The Stones — Katelyn Gleason (Small Stone), George Edwin Hutchinson (Tall Stone), Rob Shilling (Loud Stone) — are the funniest and most dramatic characters in the cast. Their unemotional and grumpy personas are reminiscent of Ricky Gervais, who played the grumpy dentist, Bertram Pincus D.D.S., in “Ghost Town.” The Stones lighten up the mood whenever Orpheus (Matthew Willings) is lamenting Eurydice’s death and his failed attempts in finding her. One notable scene is when the Stones complain about the happy conversations between Eurydice (Kaitlin Burke) and her father (Joshua Schubart), saying, “Stones are way too busy for conversations because we are too busy being stones.” At the climax of the drama, where both Eurydice and her father dive into the underworld river to forget about the painful memories of living, the Stones also comment amusingly, “Oh, the conversations have finally stopped!”
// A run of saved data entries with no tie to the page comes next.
Predictions of a model fitted to DFT for real and hypothetical materials.

tetragonal Ba$_3$Hf$_2$O$_7$ (I4/mmm) | ML-r2SCAN, quasi-harmonic to first order | mean linear thermal expansion coefficient at 300 K from r2SCAN 8.3 ppm/K
Al5C3N (P63/mmc) | ML-r2SCAN | orientation-averaged linear expansion coefficient α(300 K) 6.2 ppm/K
Ta3Mo (Immm) | ML-r2SCAN | orientation-averaged linear expansion coefficient α(300 K) 5.9 ppm/K
trigonal Sr$_4$Mo$_6$O$_{19}$ (P$\bar{3}$m1) | ML-r2SCAN, quasi-harmonic to first order | mean linear thermal expansion coefficient at 300 K from r2SCAN 5.5 ppm/K
Ti4Ni3Ga (R-3m) | ML-r2SCAN, quasi-harmonic to first order | mean linear thermal expansion coefficient at 300 K from r2SCAN 11.2 ppm/K
orthorhombic TiSi$_8$Ni$_2$B$_4$ (Pnma) | ML-r2SCAN+rVV10, quasi-harmonic to first order | mean linear thermal expansion coefficient at 300 K from r2SCAN 6.9 ppm/K
monoclinic Ga$_2$Po$_5$ (P2$_1$/c) | ML-r2SCAN+rVV10 | orientation-averaged linear expansion coefficient α(300 K) 13.7 ppm/K
cubic IrAg$_7$ (Im$\bar{3}$m) | ML-r2SCAN, quasi-harmonic to first order | mean linear thermal expansion coefficient at 300 K from r2SCAN 17.0 ppm/K
Ti4AlC2Sb (P-6m2) | ML-r2SCAN, quasi-harmonic to first order | mean linear thermal expansion coefficient at 300 K from r2SCAN 8.1 ppm/K
monoclinic CdSn$_2$O$_2$Br$_2$ (C2/m) | ML-r2SCAN, quasi-harmonic to first order | mean linear thermal expansion coefficient at 300 K from r2SCAN 17.6 ppm/K
tetragonal Al$_8$O (P4$_2$/mnm) | ML-r2SCAN, quasi-harmonic to first order | mean linear thermal expansion coefficient at 300 K from r2SCAN 15.9 ppm/K
rhombohedral Cu$_{27}$Po$_2$Sb$_2$S$_{25}$ (R$\bar{3}$m) | ML-r2SCAN+rVV10 | orientation-averaged linear expansion coefficient α(300 K) 11.3 ppm/K
Na5TlTc7H7F50 (P-4n2) | ML-r2SCAN+rVV10 | orientation-averaged linear expansion coefficient α(300 K) 28.3 ppm/K
tetragonal Cu$_2$HgGeTe$_4$ (I4/m) | ML-r2SCAN+rVV10 | orientation-averaged linear expansion coefficient α(300 K) 10.3 ppm/K
cubic In$_2$B$_8$As$_9$P (P$\bar{4}$3m) | ML-r2SCAN+rVV10 | orientation-averaged linear expansion coefficient α(300 K) 4.8 ppm/K
trigonal Re$_3$TcC$_2$ (P$\bar{3}$m1) | ML-r2SCAN | orientation-averaged linear expansion coefficient α(300 K) 4.7 ppm/K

The talkback after the Oct. 19 matinee performance opened into Ruhl’s central theme of memory and how it affects the living. Adrienne Sowers, the Dramaturg, brought up a great point about how we can choose to remember and forget about things in our life. In the process, however, we lose part of our personality and our conscience. We see this with Eurydice when she first enters the underworld in the play. She has no sense of self and seems lost. Finally then, you have to “enter the river” and forget everything you ever felt, known, or saw before “Eurydice” in order to fully appreciate its uniqueness.